Rushdie 'most interested' in treatment of digital material

Deepika Bahri and Salman Rushdie

Distinguished Writer in Residence Salman Rushdie and Director of Asian Studies Deepika Bahri, curator of “A World Mapped by Stories: The Salman Rushdie Archive,” answer questions from reporters about the opening of the novelist’s archives at Emory.

Is this exhibit what you were envisioning when you decided to put your papers here at Emory?

Salman Rushdie: It’s much better than what I was envisioning…I’m very flattered to have this scale of exhibit and by the enormous care that’s been taken, both with the papers in general and Deepika’s amazing work here with the show.

If you could talk a little bit more about the negotiation of what you were willing to share?

Rushdie: The biggest issue for me in the whole discussions with Emory had to do with privacy and what would be the boundaries of that privacy. One of the things I was very concerned about is that it’s not only my privacy that’s at stake, but that of many other people. Obviously my family, but also friends and colleagues who would have written to me in the belief that they were writing a private communication.

I must say, actually, folks here have been very sensitive in responding. … In general, my view was that if it’s about my work, I don’t mind. Anything that’s to do with how I got to write the books that I’ve written, whatever steps there were along the way, I’ve got no problem with people studying that. That’s what you want a university to be for.

The question is, where is that boundary? …It was a very long and careful conversation that we had.

Deepika Bahri: I did want to add that some of the material is on view for the exhibit only. We had to go one by one and make sure that it met with Salman’s criteria. It’s a very generous archive in every sense of the word. It shares not only the author’s views on the world, in fiction and in nonfiction, but a lot of those things that make us human, and that’s where things can get messy (laughter) …. There’s lots there to dig into.

How comfortable do you feel with a digital archive as a writer who grew up with books and who loves books?

Rushdie: I was relatively late in using computers. The first book I wrote on a computer was “The Moor’s Last Sigh.” People would say, computers make you lazier as a writer, you write too much, it’s sloppier, and so on. I rather rapidly discovered that my experience was the opposite... [and] became a convert.

I think this is maybe the first one of what will then be a great stream of such archives, because clearly from now on there’s going to be an enormous amount of digital material. I have these old broken-down computers that people had to fish information out of, and then the privacy issue becomes even more extreme. How do you provide a way of looking at this material? There’s been an amazing piece of techno-wizardry behind just making this available. It’s been fascinating to see that happen.

In many ways, of everything to do with the archive, I’m most interested in that: the way in which the digital material is being treated.

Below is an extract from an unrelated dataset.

compound & space group & method & result & observed \\
\hline
ThCs$_2$Br$_5$I & I4mm, tetragonal & r2SCAN & lattice constant a 8.098 Å; length of lattice vector c 11.60 Å; ρ 4.471 g/cm^3; mean distance to the closest neighbouring atom 3.132 Å; average nearest-neighbor distance for bromine atoms 2.836 Å & - \\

A lot of the information about your time in hiding in the fatwa is being kept private. Do you have any plans to use that for an autobiography or a book about that time in your life?

Rushdie: Yes, but don’t ask me when. It’s my story and at some point it does need to get told.

My instinct is that the point’s getting closer, and one of the reasons for that is the work that’s been done here. I think when this stuff was just in cardboard boxes and dead computers it would have been very hard to go back and revisit it, but now that it’s all organized, it makes it much easier to contemplate.

How has your time been here teaching and lecturing?

Rushdie: It’s the first time I’ve ever done this kind of organized teaching. I’ve quite often been to colleges to lecture or take part in a seminar, but to be here for a period of weeks and to be with the same students during that time has been enormous pleasurable for the simple reason that the students have been very smart. It’s actually very easy. You sit in a room with intelligent young people talking about books that you all like, and what’s wrong with that?